A collection of cardboard boxes slowly come to life – sections fall off, various things pop out, some even begin to move around the stage. From them, monsters emerge, moving in strange contortions that proffer the odd flash of recognition – a monster in gold lamé is suddenly a bit like an ostrich; another lumpy, furry creature could be, at a pinch, an elephant. To Brendan Dougherty’s spacey, techno soundtrack, Colette Sadler’s choreography ranges from the monsters’ reccy to their rave.
Philine Rinnert’s costumes use recognisable materials and items of clothing to create abstract animals – lots of blue jackets zipped together make an almost-octopus. They are flexible enough for the performer inside to shape-shift, but for the exact coordinates of their limbs to remain a mystery: A body moves onto the stage on all fours, though both ‘ends’ are legs, connected to big, twerking bums – and the performer’s head is where?

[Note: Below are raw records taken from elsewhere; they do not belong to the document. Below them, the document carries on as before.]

DFT results

ordered Ta₀.₂Nb₀.₈N (R3̄m, No. 166), at 6 GPa
functional: GGA-PBEsol
N(E) within ~0.2 eV of EF: 0.448 states/eV per atom

Cu2RhBr6 (R-3), on the lattice of Cu2RhCl6
functional: GGA-PBEsol
N(E) within ~0.2 eV of EF: 0.674 states/eV per atom
spin polarization near EF: -97.37 %
largest local magnetic moment (spin contribution): 0.267 Bohr magnetons

Mg₂Pt₄B (Cmmm, No. 65), -3% biaxial strain parallel to (001), zero out-of-plane strain
functional: r2SCAN+SOC
N(E) within ~0.2 eV of EF: 0.274 states/eV per atom

Ti₂Al₇ (Fmmm, No. 69)
functional: r²SCAN
N(E) within ~0.2 eV of EF: 0.469 states/eV per atom

LaSn (Cmcm, No. 63)
functional: r2SCAN+SOC
N(E) within ~0.2 eV of EF: 0.744 states/eV per atom
⟨vF⟩: 3.476 10⁵ m/s

Ba₂Mo₂CO₅ (P4/mmm, No. 123)
functional: DFT-LDA
N(E) within ~0.2 eV of EF: 0.294 states/eV per atom

B2 RhTi (Pm-3m)
functional: DFT-LDA
N(E) within ~0.2 eV of EF: 1.395 states/eV per atom
⟨vF⟩: 3.517 10⁵ m/s

WSb₄ (C2/c, No. 15)
functional: r2SCAN+rVV10
N(E) within ~0.2 eV of EF: 0.310 states/eV per atom

Sr₅Ag (P4/mmm, No. 123), ε_biax = +1% in the (100) plane
functional: HISS
N(E) within ~0.2 eV of EF: 0.989 states/eV per atom
total energy per atom referenced to zero strain: 1.019 meV per atom
mean in-plane stress σ∥ (positive = tensile): 0.309 GPa

Pd₅Li₂Sb (I4/mmm, No. 139), constrained to the Pd₅Cu₂Sb lattice
functional: HSE
N(E) within ~0.2 eV of EF: 0.287 states/eV per atom

LaNi4Ga2Al (R-3m)
functional: GGA-PBEsol
N(E) within ~0.2 eV of EF: 0.627 states/eV per atom

LuCu₄ (I4/m, No. 87)
functional: BEEF-vdW
N(E) within ~0.2 eV of EF: 0.358 states/eV per atom

Ir₅Ni₃ (I4̄m2, No. 119), ε_biax = -1.6% in the (001) plane
functional: GGA-PBEsol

Particularly noticeable about the performance was the dialogue it prompted – children in the audience were keen (desperate!) to point out what they could see to guardians, to posit their theories as to what was happening, and why, and who these creatures were meant to be. The audience naturally become co-creators in a show that offers only questions, deciding either to string the series of absurd scenes into characters and narrative, or simply to let the kooky chips fall where they may. And all to the show’s discernible heartbeat of What next?
We Are The Monsters is joyous – the joy of movement, of material, of occasional madness. This is a game-changing production that should shape performances for children in the zaniest of ways.